There’s nothing wrong with that. Eyman is, in his own way, an entrepreneur. He identified a market for his skills and he turned it into a career. But he also is the personification of how Washington’s initiative system has been bastardized.

Not about the citizens

You see, the state’s citizen initiatives long ago stopped being about the citizens. Instead, the process is now about big business and well-heeled special-interest groups, the kind that latch onto an Eyman tax-cutting proposal and provide funding to help gather signatures and provide promotional oomph.
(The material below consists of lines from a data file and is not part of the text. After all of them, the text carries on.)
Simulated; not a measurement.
{"formula": "Sb2O3", "space_group": "Pccn", "property": "shifts of the vibrations at Γ with pressure", "method": {"name": "harmonic modes at Γ, from force constants by perturbation theory in r²SCAN, in cells with 2% less and more volume, with the shape and atoms relaxed", "program": "The DFT code, with our own scripts for the modes and their slopes", "known_error": "In our tests on 14 insulators without moments, half of 62 measured slopes, all under 10 cm⁻¹ per GPa, were met within 0.4, and nine in ten within 1.1."}, "notes": ["A Grüneisen parameter is −d ln ν/d ln V, and a slope is that times the frequency over the bulk modulus, both at zero pressure and 0 K.", "Under 50 cm⁻¹ neither a Grüneisen parameter nor a slope counts as a value, since a small error in the forces can change them much.", "In our tests, two codes' Grüneisen parameters differed by up to 0.15 for lines above 170 cm⁻¹, and mostly by up to 0.4 for those from 90 to 150, and none under 90 was compared. For a line near 90 cm⁻¹ that pressure softens fast, they were −5.9 and −4.4.", "Polar modes are taken at their transverse frequencies.", "The values leave out spin–orbit coupling.", "The remaining notes are on the crystal's structure and ground state.", "The gap in r²SCAN is typically 20 to 30% too narrow, by our tests."], "caution": "Some of these results are doubtful; see the notes after them.", "structure": {"cell": {"a": 5.029, "b": 12.519, "c": 5.438}, "sites": [["Sb", "8e", 0.0465, 0.1274, 0.1786], ["O", "4c", 0.25, 0.25, 0.5247], ["O", "8e", 0.152, 0.0592, 0.8567]], "relaxed_in": "r²SCAN", "starting_structure": "a measured one from the Crystallography Open Database"}, "values": {"highest_mode_slope_cm-1_per_GPa": -6.5, "highest_mode_gruneisen_parameter": -0.2, "least_gruneisen_parameter_of_modes_from_50_cm-1": -1.2, "modes": [{"frequency_cm-1": 9, "symmetry": "B2u", "allowed_in": "infrared", "gruneisen_parameter": null, "slope_cm-1_per_GPa": null, "kinetic_energy_and_motion": "Sb 79%, O 21%"}, {"frequency_cm-1": 22, "symmetry": "B2g", "allowed_in": "Raman", "gruneisen_parameter": null, "slope_cm-1_per_GPa": null, "kinetic_energy_and_motion": "Sb 90%"}, {"frequency_cm-1": 45, "symmetry": "Au", "allowed_in": "neither Raman nor infrared", "gruneisen_parameter": null, "slope_cm-1_per_GPa": null, "kinetic_energy_and_motion": "Sb 78%, O 22%"}, {"frequency_cm-1": 54, "symmetry": "B3u", "allowed_in": "infrared", "gruneisen_parameter": -0.9, "slope_cm-1_per_GPa": -2.3, "kinetic_energy_and_motion": "Sb 94%"}, {"frequency_cm-1": 70, "symmetry": "Ag", "allowed_in": "Raman", "gruneisen_parameter": 1.5, "slope_cm-1_per_GPa": 4.8, "kinetic_energy_and_motion": "Sb 83%, O 17%"}, {"frequency_cm-1": 74, "symmetry": "B3g", "allowed_in": "Raman", "gruneisen_parameter": 2.6, "slope_cm-1_per_GPa": 8.8, "kinetic_energy_and_motion": "Sb 81%, O 19%"}, {"frequency_cm-1": 96, "symmetry": "B2u", "allowed_in": "infrared", "gruneisen_parameter": -0.3, "slope_cm-1_per_GPa": -1.3, "kinetic_energy_and_motion": "O 51%, Sb 49%"}, {"frequency_cm-1": 100, "symmetry": "B3g", "allowed_in": "Raman", "gruneisen_parameter": 1.3, "slope_cm-1_per_GPa": 6.1, "kinetic_energy_and_motion": "Sb 84%, O 16%"}, {"frequency_cm-1": 103, "symmetry": "B2g", "allowed_in": "Raman", "gruneisen_parameter": -0.1, "slope_cm-1_per_GPa": -0.5, "kinetic_energy_and_motion": "Sb 72%, O 28%"}, {"frequency_cm-1": 104, "symmetry": "B1g", "allowed_in": "Raman", "gruneisen_parameter": 2.1, "slope_cm-1_per_GPa": 10.0, "kinetic_energy_and_motion": "Sb 83%, O 17%"}, {"frequency_cm-1": 116, "symmetry": "Au", "allowed_in": "neither Raman nor infrared", "gruneisen_parameter": -1.2, "slope_cm-1_per_GPa": -6.7, "kinetic_energy_and_motion": "Sb 98%"}, {"frequency_cm-1": 122, "symmetry": "B3u", "allowed_in": "infrared", "gruneisen_parameter": 0.0, "slope_cm-1_per_GPa": -0.1, "kinetic_energy_and_motion": "O 81%, Sb 19%"}, {"frequency_cm-1": 130, "symmetry": "B3g", "allowed_in": "Raman", "gruneisen_parameter": 1.0, "slope_cm-1_per_GPa": 5.9, "kinetic_energy_and_motion": "O 81%, Sb 19%"}, {"frequency_cm-1": 139, "symmetry": "B1u", "allowed_in": "infrared", "gruneisen_parameter": 0.4, "slope_cm-1_per_GPa": 2.8, "kinetic_energy_and_motion": "Sb 80%, O 20%"}, {"frequency_cm-1": 144, "symmetry": "Ag", "allowed_in": "Raman", "gruneisen_parameter": 0.0, "slope_cm-1_per_GPa": 0.3, "kinetic_energy_and_motion": "O 59%, Sb 41%"}, {"frequency_cm-1": 145, "symmetry": "B2g", "allowed_in": "Raman", "gruneisen_parameter": 1.0, "slope_cm-1_per_GPa": 6.5, "kinetic_energy_and_motion": "O 52%, Sb 48%"}, {"frequency_cm-1": 147, "symmetry": "B3g", "allowed_in": "Raman", "gruneisen_parameter": 0.2, "slope_cm-1_per_GPa": 1.1, "kinetic_energy_and_motion": "Sb 57%, O 43%"}, {"frequency_cm-1": 148, "symmetry": "B1g", "allowed_in": "Raman", "gruneisen_parameter": -0.2, "slope_cm-1_per_GPa": -1.7, "kinetic_energy_and_motion": "Sb 99%"}, {"frequency_cm-1": 179, "symmetry": "B1u", "allowed_in": "infrared", "gruneisen_parameter": 0.8, "slope_cm-1_per_GPa": 6.6, "kinetic_energy_and_motion": "Sb 58%, O 42%"}, {"frequency_cm-1": 183, "symmetry": "Ag", "allowed_in": "Raman", "gruneisen_parameter": 0.81, "slope_cm-1_per_GPa": 6.9, "kinetic_energy_and_motion": "Sb 80%, O 20%"}, {"frequency_cm-1": 184, "symmetry": "B2u", "allowed_in": "infrared", "gruneisen_parameter": 0.84, "slope_cm-1_per_GPa": 7.2, "kinetic_energy_and_motion": "O 68%, Sb 32%"}, {"frequency_cm-1": 193, "symmetry": "B1g", "allowed_in": "Raman", "gruneisen_parameter": 0.41, "slope_cm-1_per_GPa": 3.6, "kinetic_energy_and_motion": "Sb 79%, O 21%"}, {"frequency_cm-1": 202, "symmetry": "Au", "allowed_in": "neither Raman nor infrared", "gruneisen_parameter": 0.52, "slope_cm-1_per_GPa": 4.9, "kinetic_energy_and_motion": "Sb 81%, O 19%"}, {"frequency_cm-1": 207, "symmetry": "B3u", "allowed_in": "infrared", "gruneisen_parameter": 0.29, "slope_cm-1_per_GPa": 2.8, "kinetic_energy_and_motion": "Sb 71%, O 29%"}, {"frequency_cm-1": 213, "symmetry": "Ag", "allowed_in": "Raman", "gruneisen_parameter": 0.6, "slope_cm-1_per_GPa": 5.9, "kinetic_energy_and_motion": "O 52%, Sb 48%"}, {"frequency_cm-1": 224, "symmetry": "B2g", "allowed_in": "Raman", "gruneisen_parameter": 0.55, "slope_cm-1_per_GPa": 5.7, "kinetic_energy_and_motion": "Sb 65%, O 35%"}, {"frequency_cm-1": 236, "symmetry": "B1u", "allowed_in": "infrared", "gruneisen_parameter": 0.65, "slope_cm-1_per_GPa": 7.0, "kinetic_energy_and_motion": "O 78%, Sb 22%"}, {"frequency_cm-1": 259, "symmetry": "B3g", "allowed_in": "Raman", "gruneisen_parameter": 0.23, "slope_cm-1_per_GPa": 2.8, "kinetic_energy_and_motion": "O 62%, Sb 38%"}, {"frequency_cm-1": 269, "symmetry": "B2u", "allowed_in": "infrared", "gruneisen_parameter": 0.29, "slope_cm-1_per_GPa": 3.6, "kinetic_energy_and_motion": "O 71%, Sb 29%"}, {"frequency_cm-1": 270, "symmetry": "Au", "allowed_in": "neither Raman nor infrared", "gruneisen_parameter": 0.09, "slope_cm-1_per_GPa": 1.2, "kinetic_energy_and_motion": "O 77%, Sb 23%"}, {"frequency_cm-1": 279, "symmetry": "B1g", "allowed_in": "Raman", "gruneisen_parameter": 0.18, "slope_cm-1_per_GPa": 2.3, "kinetic_energy_and_motion": "O 78%, Sb 22%"}, {"frequency_cm-1": 292, "symmetry": "B2g", "allowed_in": "Raman", "gruneisen_parameter": 0.08, "slope_cm-1_per_GPa": 1.1, "kinetic_energy_and_motion": "O 89%"}, {"frequency_cm-1": 294, "symmetry": "B3u", "allowed_in": "infrared", "gruneisen_parameter": 0.12, "slope_cm-1_per_GPa": 1.6, "kinetic_energy_and_motion": "O 88%"}, {"frequency_cm-1": 302, "symmetry": "Ag", "allowed_in": "Raman", "gruneisen_parameter": 0.04, "slope_cm-1_per_GPa": 0.6, "kinetic_energy_and_motion": "O 66%, Sb 34%"}, {"frequency_cm-1": 324, "symmetry": "B1u", "allowed_in": "infrared", "gruneisen_parameter": 0.14, "slope_cm-1_per_GPa": 2.1, "kinetic_energy_and_motion": "O 60%, Sb 40%"}, {"frequency_cm-1": 389, "symmetry": "B2u", "allowed_in": "infrared", "gruneisen_parameter": -0.37, "slope_cm-1_per_GPa": -6.6, "kinetic_energy_and_motion": "O 81%, Sb 19%; stretches Sb–O"}, {"frequency_cm-1": 429, "symmetry": "B3u", "allowed_in": "infrared", "gruneisen_parameter": -0.09, "slope_cm-1_per_GPa": -1.9, "kinetic_energy_and_motion": "O 90%; stretches Sb–O"}, {"frequency_cm-1": 442, "symmetry": "B1g", "allowed_in": "Raman", "gruneisen_parameter": 0.18, "slope_cm-1_per_GPa": 3.6, "kinetic_energy_and_motion": "O 89%"}, {"frequency_cm-1": 467, "symmetry": "Au", "allowed_in": "neither Raman nor infrared", "gruneisen_parameter": 0.35, "slope_cm-1_per_GPa": 7.5, "kinetic_energy_and_motion": "O 88%; stretches Sb–O"}, {"frequency_cm-1": 489, "symmetry": "B2g", "allowed_in": "Raman", "gruneisen_parameter": 0.09, "slope_cm-1_per_GPa": 2.0, "kinetic_energy_and_motion": "O 94%; stretches Sb–O"}, {"frequency_cm-1": 493, "symmetry": "B3g", "allowed_in": "Raman", "gruneisen_parameter": 0.15, "slope_cm-1_per_GPa": 3.4, "kinetic_energy_and_motion": "O 90%; stretches Sb–O"}, {"frequency_cm-1": 497, "symmetry": "Au", "allowed_in": "neither Raman nor infrared", "gruneisen_parameter": 0.35, "slope_cm-1_per_GPa": 8.1, "kinetic_energy_and_motion": "O 99%"}, {"frequency_cm-1": 504, "symmetry": "Ag", "allowed_in": "Raman", "gruneisen_parameter": 0.21, "slope_cm-1_per_GPa": 4.8, "kinetic_energy_and_motion": "O 90%; stretches Sb–O"}, {"frequency_cm-1": 528, "symmetry": "B1g", "allowed_in": "Raman", "gruneisen_parameter": 0.35, "slope_cm-1_per_GPa": 8.6, "kinetic_energy_and_motion": "O 99%; stretches Sb–O"}, {"frequency_cm-1": 531, "symmetry": "B2u", "allowed_in": "infrared", "gruneisen_parameter": 0.03, "slope_cm-1_per_GPa": 0.8, "kinetic_energy_and_motion": "O 93%; stretches Sb–O"}, {"frequency_cm-1": 531, "symmetry": "B1u", "allowed_in": "infrared", "gruneisen_parameter": 0.01, "slope_cm-1_per_GPa": 0.2, "kinetic_energy_and_motion": "O 93%; stretches Sb–O"}, {"frequency_cm-1": 572, "symmetry": "B1u", "allowed_in": "infrared", "gruneisen_parameter": 0.52, "slope_cm-1_per_GPa": 13.8, "kinetic_energy_and_motion": "O 89%; stretches Sb–O"}, {"frequency_cm-1": 576, "symmetry": "B3u", "allowed_in": "infrared", "gruneisen_parameter": -0.01, "slope_cm-1_per_GPa": -0.2, "kinetic_energy_and_motion": "O 95%; stretches Sb–O"}, {"frequency_cm-1": 588, "symmetry": "Ag", "allowed_in": "Raman", "gruneisen_parameter": 0.43, "slope_cm-1_per_GPa": 11.6, "kinetic_energy_and_motion": "O 95%; stretches Sb–O"}, {"frequency_cm-1": 588, "symmetry": "B3g", "allowed_in": "Raman", "gruneisen_parameter": 0.41, "slope_cm-1_per_GPa": 11.2, "kinetic_energy_and_motion": "O 95%; stretches Sb–O"}, {"frequency_cm-1": 603, "symmetry": "B2g", "allowed_in": "Raman", "gruneisen_parameter": 0.12, "slope_cm-1_per_GPa": 3.3, "kinetic_energy_and_motion": "O 98%; stretches Sb–O"}, {"frequency_cm-1": 627, "symmetry": "Au", "allowed_in": "neither Raman nor infrared", "gruneisen_parameter": -0.13, "slope_cm-1_per_GPa": -3.7, "kinetic_energy_and_motion": "O 93%; stretches Sb–O"}, {"frequency_cm-1": 666, "symmetry": "B3u", "allowed_in": "infrared", "gruneisen_parameter": -0.16, "slope_cm-1_per_GPa": -4.8, "kinetic_energy_and_motion": "O 95%; stretches Sb–O"}, {"frequency_cm-1": 670, "symmetry": "B1g", "allowed_in": "Raman", "gruneisen_parameter": 0.18, "slope_cm-1_per_GPa": 5.7, "kinetic_energy_and_motion": "O 95%; stretches Sb–O"}, {"frequency_cm-1": 677, "symmetry": "B2g", "allowed_in": "Raman", "gruneisen_parameter": -0.04, "slope_cm-1_per_GPa": -1.3, "kinetic_energy_and_motion": "O 94%; stretches Sb–O"}, {"frequency_cm-1": 679, "symmetry": "B2u", "allowed_in": "infrared", "gruneisen_parameter": 0.0, "slope_cm-1_per_GPa": -0.1, "kinetic_energy_and_motion": "O 97%; stretches Sb–O"}, {"frequency_cm-1": 715, "symmetry": "B3g", "allowed_in": "Raman", "gruneisen_parameter": -0.2, "slope_cm-1_per_GPa": -6.5, "kinetic_energy_and_motion": "O 95%; stretches Sb–O"}], "bulk_modulus_GPa": 22, "percent_change_of_axes_for_1_percent_of_volume": {"a": 0.63, "b": 0.23, "c": 0.14}}, "measured": ["The measured highest Raman-active phonon that isn't an LO mode is 683 cm⁻¹, by Raman scattering (Sans et al., 2021).", "A measured frequency includes anharmonicity, which a harmonic one leaves out, and a mode that the measurement doesn't see can lie higher.", "Measured: bulk modulus 27 GPa (powder, high-pressure X-ray diffraction)."], "ground_state": {"method": "r²SCAN", "program": "dft", "energy_above_hull_meV_per_atom": 0, "magnetic_order": "none"}, "notes_on_the_results": {"notes": ["The lowest frequency is too near zero to tell whether the crystal would distort, since for such a vibration a real one under 20 cm⁻¹ can't be told from an imaginary one.", "In its harmonic spectrum, by frozen waves, a mode at Γ or on the zone's boundary is too soft, beside the calculation's noise, to be sure of its frequency or that it's real.", "The remaining notes are on the crystal's structure and ground state.", "The crystal's relaxation moved far from the starting structure."]}, "run_times": {"this_property": ["r²SCAN relaxation in a fixed cell, 6 runs (20 atoms, 120 k-points): from 9 s (1 step) to 23 s (5 steps) on 16 vCPUs (AMD EPYC), summing to 1.7 min.", "r²SCAN DFPT Γ-point phonons with their ground state, 3 runs (20 atoms, 48 k-points): 48 to 62 s each on 16 vCPUs (AMD EPYC), summing to 2.6 min.", "Together these used 70 vCPU-minutes."]}}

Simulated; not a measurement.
{"formula": "Ca3MgO4", "space_group": "Cmmm", "property": "point defect", "of": {"defect": "La on Ca's site", "site": ["Ca", "2a", 0, 0, 0]}, "method": {"name": "r²SCAN supercell at one k-point, searched from several starting structures in PBEsol, corrected for its size, and set against HSE06's band edges", "program": "VASP 6.6.1, with our DFT code for the band edges and the permittivity, and pydefect 0.10.1 for the correction"}, "notes": ["The remaining notes are on the crystal's structure and ground state.", "The gap in r²SCAN is typically 20 to 30% too narrow, by our tests."], "caution": "Some of these results are doubtful; see the notes after them.", "structure": {"cell": {"a": 6.602, "b": 9.329, "c": 3.302}, "sites": [["Ca", "2a", 0, 0, 0], ["Ca", "4f", 0.25, 0.25, 0.5], ["Mg", "2b", 0.5, 0, 0], ["O", "4h", 0.2641, 0, 0.5], ["O", "4i", 0, 0.2577, 0]], "relaxed_in": "r²SCAN", "starting_structure": "a calculated one from the Alexandria database"}, "values": {"host_band_gap_eV": 5.61, "stable_charges": [1, 0], "further_charges_may_be_stable": true, "transition_levels": [{"charges": "+1/0", "above_valence_band_eV": null, "below_conduction_band_eV": null}], "formation_energy_with_fermi_level_at_valence_band_top_eV": {"+1": -3.38, "0": null}, "formation_energy_with_fermi_level_in_mid_gap_eV": -0.57, "growth_for_these_energies": {"favours_the_defect": "most", "chemical_potentials_from_elements_at_0_K_eV": {"La": -0.4, "Ca": -0.56}, "in_equilibrium_with": ["the phases into which the crystal would decompose, in its place", "solid CaO from the Materials Project", "solid MgO from the Materials Project", "solid LaMg₃ from the Materials Project", "solid La₂O₃ from the Materials Project"]}, "unpaired_electrons": {"+1": 0, "0": 1}}, "ground_state": {"method": "r²SCAN", "program": "our DFT code", "energy_above_hull_meV_per_atom": 85, "magnetic_order": "none"}, "notes_on_the_results": {"notes": ["Charges from +1 to −3 were calculated, in a supercell of 72 atoms whose images lie 9.9 Å apart. There, at one mean-value k-point, away from Γ, VASP relaxed 19 defect structures with PBEsol, and then, with r²SCAN, the best at each charge that the defect held. A relaxation stops, often at its first step in the second functional, once it is predicted to gain under 4 meV more in the first or 8 meV in the second, and that gain is counted. One that runs out of steps may have up to 50 meV left. The size correction (after Kumagai and Oba) uses a static permittivity of 16.3 to 19.0 by axis. Of two sites it is on the one that is lowest at a charge of +1, by 0.03 eV in PBEsol. Its other charges were started only there, and on another site its levels may differ.", "Aligned by the mean electrostatic potential, HSE06's valence-band top lies 0.76 eV below r²SCAN's, and its conduction-band bottom 0.38 eV above r²SCAN's, whose gap is 4.47 eV with the supercell's settings. Unless it is said below, a deep level stays put while those edges move, so its depth changes by that edge's shift.", "At a charge of +1, it has 6 O at 2.42 Å, where Ca had 6 O at 2.40 Å. At a charge of −1, with two unpaired electrons and 52% of the atoms' spin on one La, it has 6 O at 2.55 to 2.58 Å, where Ca had 6 O at 2.40 Å. At a charge of −2, with three unpaired electrons and 55% of the atoms' spin on one La, it has 6 O at 2.63 to 2.65 Å, where Ca had 6 O at 2.40 Å. At a charge of 0 the defect has the localised electron. 50% of its orbital is on one La, with 9% on one Ca nearby. The La's 6 bonds to O, of 2.42 Å, lengthen by between 0.05 and 0.09 Å.", "These energies put the crystal 85 meV per atom above its competing phases of other formulas, so it is taken as level with them, which narrows the chemical potentials' range or fixes them.", "The following capture's numbers are only for information, and aren't settled, since the energy of one of its two charges isn't. At a charge of 0 the defect can capture a hole from the valence-band top, which frees 4.77 eV. The atoms then move, by 1.5 amu^½ Å in mass-weighted distance, and give 1.04 eV to phonons, so the emission peaks at 3.74 eV. Of that relaxation, 0.46 eV is the correction for the cell's size, mostly for the ions' polarisation beyond it. The motion and its forces are only those within the cell. By the forces that set off that motion, the phonons' mean energy is 57 meV, and so the Huang–Rhys factor is 18. That makes the band 0.57 eV wide at half its height in the cold, and 0.64 eV at 300 K. The two states' parabolas cross 3.4 eV up, which is the classical barrier to capture without light. Any error in HSE06's gap passes into these energies.", "Where La has a partly filled d or f shell, its levels are less sure, since r²SCAN misplaces such a shell. The spin isn't settled, since with one unpaired electron the charge of −2 lies only about 0.03 eV higher than with three.", "At a charge of 0 the electron settles on La, whose empty 4f levels r²SCAN puts too low, so that charge's energy and levels aren't settled. At a charge of −1 the electron settles on La, whose empty 4f levels r²SCAN puts too low, so that charge's energy and levels aren't settled. At a charge of −2 the electron settles on La, whose empty 4f levels r²SCAN puts too low, so that charge's energy and levels aren't settled. Whether a charge more negative than 0 is stable isn't known, since that turns on an energy that this method can't give.", "These numbers aren't settled, and are only for information. With the Fermi level at the valence-band top, the formation energy came out at 1.40 eV at a charge of 0, 6.60 eV at −1, 12.06 eV at −2 and 17.79 eV at −3. A localised carrier's energy is from an orbital of the distorted cell without it, and moves with its band edge from r²SCAN to HSE06. Counted from the valence-band top, the runs put the level (+1/0) at 4.77 eV, the level (0/−1) at 5.21 eV and the level (−1/−2) at 5.46 eV.", "O₂ is taken as no richer than at 1000 K and 1 bar, and all else is at 0 K. With the Fermi level less than 3.38 eV above the valence-band top its energy is below zero, so it would form until it had pushed the Fermi level back. No growth is in equilibrium with so unstable a crystal. Its own atoms' chemical potentials are on average 0.08 eV higher than those that are used, and one element's may be many times that, which would shift the formation energies, but not the levels.", "Each charge's spin was chosen at a k-point that splits degenerate levels, and in PBEsol unless another came close there, so a higher one may be the true one. This La has its usual valence at a charge of +1, so at −2 the last electrons may be trapped on the host's atoms beside it. Only the nearest neighbours are listed, so longer bonds may be left out. HSE06 often makes so wide a gap too narrow, by a few tenths of an eV or, in the widest, by over 2 eV, so levels may lie further from one edge or both than is given, and one just inside the true gap may be missed. The edges' error also passes into the formation energies of charged states, and of those with a shallow or localised carrier."], "on_the_method": {"known_error": "Twenty donors' levels were 0.15 eV from measured ones on average, but the seven deeper than 0.1 eV were 0.4 off and the worst 1.4; formation energies were 0.5 eV off for Schottky and Frenkel pairs, nearly all in halides, and a like calculation of neutral oxygen vacancies was 0.8 eV off."}}, "run_times": {"this_property": ["Our DFT code, r²SCAN single point (8 atoms, 96 k-points): 4 s on 4 vCPUs (AMD EPYC).", "Our DFT code, HSE06 single point with band energies (8 atoms, 54 k-points, bands at 1 k-point): 13 s on 16 vCPUs (AMD EPYC).", "Our DFT code, r²SCAN single point with band energies (8 atoms, 225 k-points, bands at 4 k-points): 6 s on 4 vCPUs (AMD EPYC).", "Our DFT code, r²SCAN DFPT Γ-point phonons, permittivity and Born charges with their ground state (8 atoms, 96 k-points, further k-points of its own for the field's response): 14 s on 16 vCPUs (AMD EPYC).", "pydefect, finite-size charge corrections, 27 runs: 2 to 4 s each on 4 vCPUs, summing to 69 s.", "Its runs, timed or not, include those on the perfect crystal, and any on an element, but not those behind its hull of competing phases."]}}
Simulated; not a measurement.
{"formula": "ScHf3N4", "space_group": "Pm-3m", "property": "relaxed structure and formation energy", "method": {"name": "r²SCAN", "program": "dft", "known_error": "On compounds other than oxides and halides in our tests, it missed measured formation enthalpies by 0.06 eV per atom and volumes by 1.6% on average. Its competing phases and elements may have used any of our builds. Put on one zero, their energies agreed within 0.13 meV per atom in nine of ten, but about one magnetic run in fifty ended in another state."}, "notes": ["A learned potential took the relaxation's first steps, and DFT finished it. No distortion of lower symmetry was looked for, except any that an order of spins or orbitals brings, so the crystal may be unstable against one.", "The values with spin–orbit coupling rest on a further run, with no atom moved. All the others leave it out.", "The hull is built from a list of measured and predicted phases of these elements, in the same method. Most of those were relaxed by a learned potential and then loosely by DFT, which in a few left the potential's cell as it was.", "In our tests the cohesive energies of 22 transition metals missed by 0.4 eV per atom on average, and a compound carries its elements' errors in proportion.", "The states at the Fermi level are averaged over about 0.1 eV.", "A label such as N1 counts that element's sites, in the structure's order.", "The formation energy is relative to hcp Sc (ferromagnetic in r²SCAN, unlike the real metal; the moments lower that metal by about 40 meV per Sc atom), hcp Hf and N₂ molecules.", "Our list of phases has no other structure of this formula, so none was compared."], "values": {"formation_energy_eV_per_atom": -2.007, "energy_above_hull_meV_per_atom": 7, "cohesive_energy_eV_per_atom": 7.29, "band_gap_eV": 0.0, "states_at_fermi_level_per_eV_per_atom": 0.26, "unenhanced_sommerfeld_coefficient_mJ_per_K2_per_mol_of_atoms": 0.6, "density_g_per_cm3": 11.49, "volume_Å3_per_atom": 11.49, "magnetic_order": "none", "formation_energy_with_spin_orbit_eV_per_atom": -2.002, "band_gap_with_spin_orbit_eV": 0.0, "states_at_fermi_level_with_spin_orbit_per_eV_per_atom": 0.26, "dimensions_of_bonding": 3, "is_polar": false, "nearest_neighbours_Å": {"Hf–N": 2.26, "Sc–N": 2.26}, "neighbours": {"Sc": "6 N at 2.26 Å and 12 Hf at 3.19 Å [ScN₆ octahedron]", "Hf": "6 N at 2.26 Å, 4 Sc at 3.19 Å and 8 Hf at 3.19 Å [HfN₆ octahedron]", "N1": "6 Hf at 2.26 Å", "N2": "2 Sc at 2.26 Å and 4 Hf at 2.26 Å"}, "lowest_mixture_of_other_formulas": [{"formula": "HfN", "space_group": "P6_3/mmc", "share_of_atoms": 0.5, "formation_energy_eV_per_atom": -1.918, "structure_is_from": "OQMD"}, {"formula": "ScHfN2", "space_group": "R-3m", "share_of_atoms": 0.5, "formation_energy_eV_per_atom": -2.111, "structure_is_from": "Alexandria"}], "energy_above_that_mixture_meV_per_atom": 7}, "structure": {"cell": {"a": 4.513}, "sites": [["Sc", "1a", 0, 0, 0], ["Hf", "3c", 0, 0.5, 0.5], ["N", "1b", 0.5, 0.5, 0.5], ["N", "3d", 0.5, 0, 0]], "relaxed_in": "r²SCAN", "before_relaxation": {"source": "a calculated one from the Alexandria database", "space_group": "Pm-3m", "cell": {"a": 4.526}, "sites": [["Sc", "1a", 0, 0, 0], ["Hf", "3c", 0, 0.5, 0.5], ["N", "1b", 0.5, 0.5, 0.5], ["N", "3d", 0.5, 0, 0]]}}, "notes_on_the_results": {"notes": ["Through its 6 N, Sc shares edges with 12 Hf, and corners with 6 Sc (Sc–N–Sc 180°). Through its 6 N, Hf shares edges with 4 Sc and 8 Hf, and corners with 6 Hf (Hf–N–Hf 180°).", "The HfN in the mixture lies 39 meV per atom below a measured form, which is in space group Fm-3m (COD 1539063).", "The relaxed crystal is itself among the listed phases, one from Alexandria.", "No lower state came from starting with parallel spins."]}, "run_times": {"relaxation_and_ground_state": ["The learned potential PET-MAD, first guess at the structure, which DFT may not use (8 atoms): 10 s on 4 vCPUs (AMD EPYC).", "r²SCAN single point, 5 runs (8 atoms): from 4 s (11×11×11 k-mesh) to 11 s (500 k-points, spin-polarised, light settings) on 4 vCPUs, summing to 31 s.", "r²SCAN relaxation (8 atoms, 500 k-points, 5 steps): 6 s on 4 vCPUs (AMD EPYC 9R45).", "r²SCAN single point with band energies (8 atoms, 500 k-points, bands at 118 k-points): 12 s on 4 vCPUs (Intel Xeon Platinum 8488C).", "r²SCAN single point with density of states (8 atoms, 256 k-points, 2,048-point k-mesh for the density of states): 11 s on 4 vCPUs (Intel Xeon Platinum 8488C).", "r²SCAN+SOC single point with density of states (8 atoms, 256 k-points, 2,048-point k-mesh for the density of states): 20 s on 4 vCPUs (Intel Xeon 6975P-C).", "Together these used 6.0 vCPU-minutes."]}}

From 2009-12, he raised an average of $1.1 million a year in support of his initiatives. In 2012, I-1185, a two-thirds majority proposal, attracted $1.4 million in donations — mostly from big business.

And, despite Eyman’s self-professed altruism on behalf of taxpayers, a reasonable portion of that support winds up in his pockets. According to the state’s Public Disclosure Commission, in early 2013, Eyman was paid $112,000 for his work on the previous year’s initiatives. He was paid $85,000 in 2012 and $163,000 in 2011. The compensation comes from fundraising appeals in which, Eyman says, donors are clearly told the money will go to him and to longtime initiative partners Jack Fagan and Mike Fagan of Spokane.

Again, there’s nothing wrong with that. But after rankling his business supporters by pushing 2013’s failed I-517 (“Protect the Initiative Act”), which would have entrenched signature gatherers in front of stores and other shops, Eyman found much of his financial support had dried up last year. For the first time since 2006, no Eyman-backed measure appeared on the ballot.

All of which might explain the scattershot approach to filing 17 initiatives in the first three weeks of this year. For Eyman, the hope is that somebody with a lot of money likes them.